From the renovated Theodore Roosevelt Park, visitors enter a dramatic, cave-like atrium lined in sinuous concrete forms that swoop and bend through five levels of vertical space and connect to the museum’s existing structure. Studio Gang devised the free-flowing forms using “shotcrete,” a flexible design technique pioneered by early AMNH taxidermy artist Carl Akeley, in which structural concrete is sprayed directly onto rebar and metal mesh, and hand-finished before it cures. “You can sandblast it smooth,” Weston Walker, a partner at Studio Gang, told the New Yorker, “but we didn’t.” 

Photography by Iwan Baan

That’s probably for the best. Entering the Gilder Center’s grotto-like galleries replicates the experience of traversing a cave, unsure of the wonders awaiting within. On that note, it’s a little bit of everything: a half-dozen exhibition spaces, an insectarium, a butterfly conservatory, 18 classrooms, two shops, a ticketing area, a high-ceilinged library, and a table-service restaurant nestled underneath a giant honeycomb light fixture. An immersive experience that recounts the story of the earth and its organisms on a 12-minute loop dials into contemporary trends, but won’t distract from the sheer awe evoked by Studio Gang’s elaborate architecture.

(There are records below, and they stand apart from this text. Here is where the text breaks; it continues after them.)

Simulation summary

[vdW-DF2] monoclinic Pb3Sn3Si4Ge2 (space group Cm): calculated band gap Eg = 0.00 eV
[B3LYP] CdI2-type silicon disulfide, [11-20] axis strained uniaxially by +2.25%: calculated band gap Eg = 2.55 eV
[HSE12s] orthorhombic CrTi5 (space group Cmmm): calculated band gap Eg = 0.00 eV
[HSE06] trigonal Ga6N5As (space group P31m): calculated band gap Eg = 2.18 eV
[GW (G₀W₀@HSE06)] tetragonal BeH2 (beryllium hydride) (space group I-42d), [100] axis strained uniaxially by -2.4%: calculated band gap Eg = 7.67 eV
[HISS] HfPdGe2 (space group P4/mmm): calculated band gap Eg = 0.00 eV
[r2SCANh] triclinic Ga2CaS3Se (space group P1): calculated band gap Eg = 4.05 eV
[PBEsol+DMFT] tetragonal Rh2SrGe2 (space group I4/mmm): calculated band gap Eg = 0.00 eV
[HSE06] monoclinic AlYLi2SeS3 (space group Pm), same cell size and shape as Li2YScSeS3: calculated band gap Eg = 2.22 eV
[HISS] Sc2H2IBr3 (space group P3m1): calculated band gap Eg = 3.39 eV
[HSE06] Sc2InAlN4 (space group Cmmm): calculated band gap Eg = 2.08 eV
[HSE06] tetragonal ordered Hf0.5Zr0.5RuSb (space group P-4m2): calculated band gap Eg = 0.00 eV
[M06-SX] Ga3B2As5 (space group R3m): calculated band gap Eg = 0.96 eV
[HSE06] Sc3NiCu2 (space group Cmmm): calculated band gap Eg = 0.00 eV
[HSE03] hexagonal Rh (rhodium metal) (space group P6_3/mmc), biaxially strained by -2% in the (0001) plane: calculated band gap Eg = 0.00 eV; vs measured: unstrained Rh (Fm-3m): band gap 0 eV (a metal, no gap)
[r2SCAN] tetragonal Pd2ZrCa (space group P4/mmm): calculated band gap Eg = 0.00 eV
[WC] trigonal TiSi2C3 (space group P3m1), at 10 gigapascals: calculated band gap Eg = 1.20 eV
[LDA] tetragonal RhAuMg2 (space group P4/mmm): calculated band gap Eg = 0.00 eV
[B1WC] trigonal PbZr2Ba3O9 (space group P-3m1), biaxially strained by -1.5% in the (0001) plane: calculated band gap Eg = 4.46 eV
[PBE0-1/3] Ta2Se5 (space group C2/c) (remark: doubtful): calculated band gap Eg = 1.23 eV
[HSE06] RbCu3S2 (space group C2/m): calculated band gap Eg = 1.52 eV
[HISS] rhombohedral ordered Mg0.2Zn0.8S0.8Se0.2 (space group R3m): calculated band gap Eg = 3.43 eV
[HSE12s] orthorhombic CuHf2B2 (space group Cmmm): calculated band gap Eg = 0.00 eV
[PBEsol] orthorhombic PbAsO2I (space group Cmcm): calculated band gap Eg = 1.80 eV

There are no dead ends—figurative or literal—in sight. “I find myself returning from another encounter with the model of a giant squid or the narwhal diorama feeling something I now feel navigating Gilder’s grotto-galleries, squinting into the sun that pours through its transom and rose windows,” writes New York Times architecture critic Michael Kimmelman. “It’s more than just the pleasure that comes from allowing one’s disbelief to be briefly suspended before trudging back out into the streets and daily life. I guess I’d call it wonder.”